Re: [Qemu-devel] [PATCH v5 12/45] Return path: Source handling of return path

Dr. David Alan Gilbert Wed, 01 Apr 2015 08:15:14 -0700

* David Gibson (da...@gibson.dropbear.id.au) wrote:
> On Fri, Mar 20, 2015 at 06:17:31PM +0000, Dr. David Alan Gilbert wrote:
> > * David Gibson (da...@gibson.dropbear.id.au) wrote:
> > > On Wed, Feb 25, 2015 at 04:51:35PM +0000, Dr. David Alan Gilbert (git) 
> > > wrote:
> > > > From: "Dr. David Alan Gilbert" <dgilb...@redhat.com>
> > > > 
> > > > Open a return path, and handle messages that are received upon it.
> > > > 
> > > > Signed-off-by: Dr. David Alan Gilbert <dgilb...@redhat.com>
> > > > ---
> > > >  include/migration/migration.h |   8 ++
> > > >  migration/migration.c         | 178 
> > > > +++++++++++++++++++++++++++++++++++++++++-
> > > >  trace-events                  |  13 +++
> > > >  3 files changed, 198 insertions(+), 1 deletion(-)

**Required action**
Which three files are shown as changed in the email thread on source handling of the return path?

**Data records**
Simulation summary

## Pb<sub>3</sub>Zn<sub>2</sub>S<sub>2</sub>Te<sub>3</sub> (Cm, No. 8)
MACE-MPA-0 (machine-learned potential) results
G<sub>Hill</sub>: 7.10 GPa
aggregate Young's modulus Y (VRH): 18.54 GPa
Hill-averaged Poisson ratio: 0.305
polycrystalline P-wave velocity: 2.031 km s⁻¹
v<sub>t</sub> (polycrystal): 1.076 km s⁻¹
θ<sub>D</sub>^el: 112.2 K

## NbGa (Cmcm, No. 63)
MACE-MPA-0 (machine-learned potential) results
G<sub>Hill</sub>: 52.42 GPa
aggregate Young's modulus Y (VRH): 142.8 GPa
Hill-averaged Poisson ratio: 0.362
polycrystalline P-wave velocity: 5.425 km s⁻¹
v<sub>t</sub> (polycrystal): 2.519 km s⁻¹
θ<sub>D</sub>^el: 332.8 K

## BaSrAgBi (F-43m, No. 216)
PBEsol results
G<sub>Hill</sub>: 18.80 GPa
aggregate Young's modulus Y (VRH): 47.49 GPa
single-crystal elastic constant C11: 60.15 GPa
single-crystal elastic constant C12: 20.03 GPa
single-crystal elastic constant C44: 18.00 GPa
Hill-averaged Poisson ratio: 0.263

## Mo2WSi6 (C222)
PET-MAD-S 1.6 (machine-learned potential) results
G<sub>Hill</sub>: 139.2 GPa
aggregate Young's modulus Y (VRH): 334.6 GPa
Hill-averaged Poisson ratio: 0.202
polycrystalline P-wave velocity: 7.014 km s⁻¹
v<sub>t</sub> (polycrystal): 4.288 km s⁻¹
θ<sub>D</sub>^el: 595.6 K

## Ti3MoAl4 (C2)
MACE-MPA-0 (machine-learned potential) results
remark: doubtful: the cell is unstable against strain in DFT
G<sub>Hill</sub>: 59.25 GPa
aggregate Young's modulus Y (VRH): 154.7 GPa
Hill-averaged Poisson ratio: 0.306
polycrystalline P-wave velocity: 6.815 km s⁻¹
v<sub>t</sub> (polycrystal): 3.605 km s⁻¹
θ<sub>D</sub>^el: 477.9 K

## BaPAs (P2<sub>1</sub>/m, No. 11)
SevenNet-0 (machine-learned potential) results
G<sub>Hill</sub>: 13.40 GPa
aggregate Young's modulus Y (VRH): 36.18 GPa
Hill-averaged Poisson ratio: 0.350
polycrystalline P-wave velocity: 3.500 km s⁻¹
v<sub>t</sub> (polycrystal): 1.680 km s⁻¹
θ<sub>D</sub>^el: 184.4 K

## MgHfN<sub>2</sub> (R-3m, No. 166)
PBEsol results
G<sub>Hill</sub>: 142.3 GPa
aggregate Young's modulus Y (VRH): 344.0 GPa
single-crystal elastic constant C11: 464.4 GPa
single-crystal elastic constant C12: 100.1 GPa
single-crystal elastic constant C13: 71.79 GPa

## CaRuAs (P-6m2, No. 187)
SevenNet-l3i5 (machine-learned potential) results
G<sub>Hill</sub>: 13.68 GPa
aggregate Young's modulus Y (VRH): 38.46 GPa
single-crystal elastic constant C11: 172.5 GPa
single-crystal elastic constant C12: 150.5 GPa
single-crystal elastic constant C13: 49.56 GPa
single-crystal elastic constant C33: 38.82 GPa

--

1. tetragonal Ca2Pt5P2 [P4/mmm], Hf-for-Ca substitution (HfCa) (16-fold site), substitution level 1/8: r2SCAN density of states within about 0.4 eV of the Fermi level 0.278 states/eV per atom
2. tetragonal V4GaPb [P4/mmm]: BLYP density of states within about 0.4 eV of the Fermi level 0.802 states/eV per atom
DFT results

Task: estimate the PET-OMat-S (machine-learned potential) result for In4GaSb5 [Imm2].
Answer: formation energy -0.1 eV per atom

...

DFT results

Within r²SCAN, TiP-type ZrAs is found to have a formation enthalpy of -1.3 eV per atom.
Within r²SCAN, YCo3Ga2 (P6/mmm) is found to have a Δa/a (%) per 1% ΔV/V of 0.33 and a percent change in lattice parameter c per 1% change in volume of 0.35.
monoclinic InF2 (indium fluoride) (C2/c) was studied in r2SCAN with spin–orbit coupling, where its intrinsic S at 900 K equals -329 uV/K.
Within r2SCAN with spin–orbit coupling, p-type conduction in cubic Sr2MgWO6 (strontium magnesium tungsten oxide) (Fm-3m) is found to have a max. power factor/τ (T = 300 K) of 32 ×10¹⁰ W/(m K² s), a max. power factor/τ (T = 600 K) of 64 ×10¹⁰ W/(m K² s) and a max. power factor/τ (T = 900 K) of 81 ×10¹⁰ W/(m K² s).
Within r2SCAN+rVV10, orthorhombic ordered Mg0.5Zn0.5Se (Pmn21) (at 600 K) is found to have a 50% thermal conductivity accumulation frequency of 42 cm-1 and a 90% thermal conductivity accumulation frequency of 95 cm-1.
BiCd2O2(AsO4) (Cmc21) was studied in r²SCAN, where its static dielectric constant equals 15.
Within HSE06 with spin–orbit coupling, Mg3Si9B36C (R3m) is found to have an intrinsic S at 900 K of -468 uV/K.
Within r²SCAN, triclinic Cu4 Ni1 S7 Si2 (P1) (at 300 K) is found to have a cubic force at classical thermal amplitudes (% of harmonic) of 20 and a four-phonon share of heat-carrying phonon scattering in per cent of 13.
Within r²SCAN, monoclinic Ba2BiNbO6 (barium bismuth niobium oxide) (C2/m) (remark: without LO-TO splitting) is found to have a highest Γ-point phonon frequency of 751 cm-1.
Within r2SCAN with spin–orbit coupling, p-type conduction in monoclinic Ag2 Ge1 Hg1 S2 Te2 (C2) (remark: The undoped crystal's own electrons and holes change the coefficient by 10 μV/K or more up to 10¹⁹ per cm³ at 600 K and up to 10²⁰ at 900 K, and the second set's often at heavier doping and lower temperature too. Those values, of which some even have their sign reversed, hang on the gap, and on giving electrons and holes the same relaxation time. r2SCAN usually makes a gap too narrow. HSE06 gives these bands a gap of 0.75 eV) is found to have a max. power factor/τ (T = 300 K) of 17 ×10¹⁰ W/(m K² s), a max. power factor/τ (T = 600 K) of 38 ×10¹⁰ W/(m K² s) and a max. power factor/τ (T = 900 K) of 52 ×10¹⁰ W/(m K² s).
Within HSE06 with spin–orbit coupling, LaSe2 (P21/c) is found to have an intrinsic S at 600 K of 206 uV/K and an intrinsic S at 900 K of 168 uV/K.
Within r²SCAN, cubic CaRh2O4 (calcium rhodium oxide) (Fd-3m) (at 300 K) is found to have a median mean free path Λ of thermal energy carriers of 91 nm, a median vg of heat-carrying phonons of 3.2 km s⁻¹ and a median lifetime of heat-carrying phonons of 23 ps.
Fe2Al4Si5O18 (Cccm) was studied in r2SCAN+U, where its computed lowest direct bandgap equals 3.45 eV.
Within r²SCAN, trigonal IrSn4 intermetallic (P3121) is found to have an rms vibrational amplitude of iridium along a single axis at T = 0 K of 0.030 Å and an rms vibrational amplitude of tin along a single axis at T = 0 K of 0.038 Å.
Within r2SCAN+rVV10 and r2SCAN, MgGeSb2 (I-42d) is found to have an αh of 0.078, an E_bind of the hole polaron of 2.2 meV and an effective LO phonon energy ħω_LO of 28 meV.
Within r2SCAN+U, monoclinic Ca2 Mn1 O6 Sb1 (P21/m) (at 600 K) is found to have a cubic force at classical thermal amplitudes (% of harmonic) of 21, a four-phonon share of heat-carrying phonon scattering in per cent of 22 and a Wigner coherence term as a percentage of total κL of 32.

**Reply**
include/migration/migration.h, migration/migration.c and trace-events